By STEVEN CISCHKE, Staff Writer
Saturday, December 8
Contradicting the position taken by the mayor and City Council members of Pasadena, a petition filed in court on behalf of the Pasadena City Clerk in a lawsuit against opponents of Measure D — to amend to city’s Utility User’s Tax — states that the measure’s language allows the city to tax internet access.
The petition, filed in court Friday on behalf of City Clerk Jane Rodriguez, challenges language in the ballot rebuttal argument submitted by Measure D opponents, Citizens for Responsible Government and its chairperson, Wayne Lusvardi. The petition was drafted by Colantuono & Levin, the same law firm that drafted Measure D.
According to the petition, rebuttal language saying the measure “would force the City of Pasadena to assess and collect Internet taxes … as soon as the current temporary federal ban expires or is overturned by a New Congress,” is false and misleading.
But then the petition states:
“The current text of Measure D allows the City to tax internet access, but does not require it do so.”
The position consistently taken by the mayor and Council members has been that the measure does not tax internet access.
Rodriguez’s attorney, Michael Colantuono told Pasadena Now he regrets that in the haste of preparing the petition the sentence was worded that way.
“Measure D does not tax the internet for two reasons,” he said. “One is federal law doesn’t let us, and two is the city council doesn’t want to do that.”
He said the sentence should have been drafted to read that the measure “arguably” allows the city to tax internet access. But he said he thinks the argument that it does is wrong.
In order for the court to order language in a ballot argument to be changed, Colantuono explained, the court has to be convinced the language is false and misleading by clear and convincing evidence.

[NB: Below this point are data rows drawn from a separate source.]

amorphous Zr34As28Te38 (at.%); ML-r2SCAN with HSE06's shift (remark: a learned potential made the glass; this method failed a lab check); predicted Eg (Tauc): 1.4 eV
B4OsTa(001) surface (space group #51); ML-r²SCAN; work function Φ: 4.7 eV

monoclinic YMgMnAl11Cu2 in P2_1 by ML-r2SCAN -> interband part of Im ε(ω) at a photon energy of 3 eV 19
trigonal SrGeSi4 in P-3m1 by ML-r2SCAN -> interband part of Im ε(ω) at a photon energy of 3 eV 19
Machine-learning estimates for materials that may not exist (not simulated directly)

[ML-r2SCAN] a-Co66Sc5B22P7 (remark: a learned potential made the glass): mass density (ρ) = 7.5 g/cm3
Formula  Space group  Case  Method  Remark  (0/1-) acceptor level above the valence band [eV]
Mg2Zn3SeS4  I-4m2  N on Se's site  ML-hybrid DFT (HSE06)  further charges may be stable  0.77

an ML model of a dielectric-dependent hybrid+SOC gives the junction between Ca0.5Pb0.5HfO3 and K0.5Na0.5TaO3, coherently strained to (001)-oriented Y0.5Bi0.5Sc0.75Lu0.25O3 (remark: this method failed a lab check) a valence band offset Ev(Ca0.5Pb0.5HfO3) − Ev(K0.5Na0.5TaO3) of 1.1 eV. an ML model of a dielectric-dependent hybrid+SOC predicts that the junction between β-(In0.125Ga0.875)2O3 and β-AlIn0.25Ga0.75O3, coherently strained to (010)-oriented β-Ga2O3 (remark: this method failed a lab check) has a valence band offset Ev(β-In0.25Ga1.75O3) − Ev(β-AlIn0.25Ga0.75O3) of 0.0 eV. an ML model of a dielectric-dependent hybrid+SOC gives the junction between β-(Al0.25Ga0.75)2O3 and β-Al0.75In0.25GaO3, coherently strained to (001)-oriented β-AlGaO3 (remark: this method failed a lab check) a valence band offset Ev(β-Al0.5Ga1.5O3) − Ev(β-Al0.75In0.25GaO3) of 0.0 eV. an ML model of a dielectric-dependent hybrid+SOC predicts that the junction between β-Al0.75In0.5Ga0.75O3 and β-(Al0.125Ga0.875)2O3, coherently strained to (−201)-oriented β-Al1.5In0.25Ga0.25O3 (remark: this method failed a lab check) has a valence band offset Ev(β-Al0.75In0.5Ga0.75O3) − Ev(β-Al0.25Ga1.75O3) of 0.4 eV. an ML model of a dielectric-dependent hybrid+SOC predicts that the junction between AgTaO3 and PbSn0.25Ti0.75O3, coherently strained to (001)-oriented GdScO3 (remark: this method failed a lab check) has a valence band offset Ev(AgTaO3) − Ev(PbSn0.25Ti0.75O3) of -0.3 eV. an ML model of a dielectric-dependent hybrid+SOC predicts that the junction between β-Lu2O3 and β-AlIn0.25Ga0.75O3, coherently strained to (001)-oriented β-Ga2O3 (remark: this method failed a lab check) has a valence band offset Ev(β-Lu2O3) − Ev(β-AlIn0.25Ga0.75O3) of 0.7 eV. an ML model of a dielectric-dependent hybrid+SOC predicts that the junction between β-(In0.125Ga0.875)2O3 and β-Al0.25In0.5Ga1.25O3, coherently strained to (−201)-oriented β-Al0.25Ga1.75O3 (remark: this method failed a lab check) has a valence band offset Ev(β-In0.25Ga1.75O3) − Ev(β-Al0.25In0.5Ga1.25O3) of -0.2 eV. an ML model of a dielectric-dependent hybrid+SOC predicts that the junction between β-Al0.25In0.5Ga1.25O3 and β-(In0.125Ga0.875)2O3, coherently strained to (−201)-oriented β-Ga2O3 (remark: this method failed a lab check) has a valence band offset Ev(β-Al0.25In0.5Ga1.25O3) − Ev(β-In0.25Ga1.75O3) of 0.2 eV. an ML model of a dielectric-dependent hybrid+SOC gives the junction between β-(Al0.75Ga0.25)2O3 and β-AlIn0.5Ga0.5O3, coherently strained to (001)-oriented β-Ga2O3 (remark: this method failed a lab check) a valence band offset Ev(β-Al1.5Ga0.5O3) − Ev(β-AlIn0.5Ga0.5O3) of -0.3 eV. an ML model of a dielectric-dependent hybrid+SOC gives β-AlGaO3/β-Ga2O3 on β-Al1.25Ga0.75O3(−201) (remark: this method failed a lab check) a valence band offset Ev(β-AlGaO3) − Ev(β-Ga2O3) of -0.2 eV. an ML model of a dielectric-dependent hybrid+SOC gives β-Al0.75In0.25GaO3/β-Al1.25In0.25Ga0.5O3 on β-Al1.25In0.5Ga0.25O3(001) (remark: this method failed a lab check) a valence band offset Ev(β-Al0.75In0.25GaO3) − Ev(β-Al1.25In0.25Ga0.5O3) of 0.2 eV. an ML model of a dielectric-dependent hybrid+SOC gives the junction between LaScO3 and BiLuO3, coherently strained to (001)-oriented AgNbO3 (remark: this method failed a lab check) a valence band offset Ev(LaScO3) − Ev(BiLuO3) of -1.1 eV.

Surrogate-model predictions for known or invented materials (not first-principles results).

[ML-r²SCAN] amorphous Hf48Al38Co14 oxynitride with 58% N (remark: a learned potential made the glass): zero-frequency dielectric constant = 18.5
[ML-r²SCAN] a-B₀.₅₄K₀.₂₆Zn₀.₂O₁.₁₄ (remark: a learned potential made the glass): zero-frequency dielectric constant = 6.37
[ML-r²SCAN] a-Na₀.₄₂Si₀.₄₁K₀.₁₇O₁.₁₁₅ (remark: a learned potential made the glass): zero-frequency dielectric constant = 6.48
[ML-r²SCAN] a-La₀.₈₅Hf₀.₁₅O₁.₅₇₅ (remark: a learned potential made the glass): zero-frequency dielectric constant = 26.0
[ML-r²SCAN] a-Si₀.₈₈Al₀.₁₂OxNy (N/(N+O) = 0.38) (remark: a learned potential made the glass): zero-frequency dielectric constant = 6.01
[ML-r²SCAN] a-Ge₄₇S₄₂Te₁₁ (remark: a learned potential made the glass): zero-frequency dielectric constant = 19.0
[ML-r²SCAN] a-Si₀.₈₁Te₀.₁₉OxNy (N/(N+O) = 0.52) (remark: a learned potential made the glass): zero-frequency dielectric constant = 8.2
[ML-r²SCAN] a-Nb₀.₅₇Ti₀.₂₅Si₀.₁₈O₂.₂₈₅ (remark: a learned potential made the glass): zero-frequency dielectric constant = 18.9
[ML-r²SCAN] amorphous Sc68Zr21Ti11 oxide (remark: a learned potential made the glass): zero-frequency dielectric constant = 22.3
[ML-r²SCAN] a-Hf₀.₆₈Zr₀.₂₁Si₀.₁₁O₂ (remark: a learned potential made the glass): zero-frequency dielectric constant = 18.0
[ML-r²SCAN] a-Si₀.₇₂Na₀.₁₆Al₀.₁₂O₁.₇ (remark: a learned potential made the glass): zero-frequency dielectric constant = 4.89
[ML-r²SCAN] a-Al₀.₄₇Zr₀.₄₆Ti₀.₀₇O₁.₇₆₅ (remark: a learned potential made the glass): zero-frequency dielectric constant = 16.5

Simply because a ballot argument might be wrong, is not grounds for the court to change it, he said.
So, even though he said he thinks the argument that Measure D allows the city to tax internet access is wrong, he said he didn’t feel he would likely be able to convince a judge that it is false and misleading given the broad way in which telecommunication services is defined in the measure.
“The reason we used broad language is that we can’t see the future, he explained, “and we don’t want to have to go back to the voters every time the technology for telephone services changes.”
“So we wrote as broad a definition [of telecommunication services subject to the tax] as we could” he said, “and then said, but we’re not going to tax internet access.”
After Lusvardi raised the issue, the Council passed the first reading of an ordinance stating that nothing in Measure D is intended to tax internet access. The measure must be passed a second time before it becomes law.
The reason the ordinance wasn’t part of Measure D itself, Colantuono said, is because they wanted to give the city as much flexibility with respect to telecommunications services as possible and thought talking more explicitly about the internet “would have invited this confusing argument.”
“That strategic choice in hindsight probably wasn’t best,” Colantuono acknowledged, “because Mr. Lusvardi and those who think like him have chosen to make this an issue anyway.”
Lusvardi said the petition language shows he was right all along.
"It is now an established fact that the Mayor and City staff have been
lying to the public about Measure D from the beginning,” he said in a release.
“CRG demands that the City Council withdraw Measure D from the ballot and initiate an immediate investigation of what the Mayor and the City Manager and her staff knew and when they knew it in order to determine if they have been willfully deceiving the public and the rest of the members of the City Council," he said.
Noting that Pasadena Mayor Bill Bogaard’s rebuttal argument says that "Measure D deals only with continuing the current UUT on telephone service,” and “does not tax internet access -- now or in the future," Lusvardi called on the City Clerk to initiate litigation by Monday's deadline “to strike from the Mayor's ballot argument his false statement that Measure D does not tax internet access.”
Bogaard told Pasadena Now he was surprised by the language in the petition when he read it after it was filed and that he continues to believe Measure D does not tax internet access.
The petition, which names the Los Angeles County Board of Supervisors as the respondent, seeks a court order requiring the board to change the word “force” to “allow” or “permit” in the sentence in Lusvardi’s rebuttal saying the measure “would force the City of Pasadena to assess and collect Internet taxes.”
It also seeks to delete language in the rebuttal saying the measure would threaten residents’ privacy rights and could result in internet users being taxed for junk e-mail.
On Friday Los Angeles County Superior Court Judge Dzintra Janavs, sitting in downtown Los Angeles, set a hearing date for December 17. After Firday’s hearing Lusvardi’s attorney, Rene Amy, and Colantuono & Levin attorney Holly Whatley agreed to work together to try to come up with compromise language for the rebuttal argument that would satisfy everyone.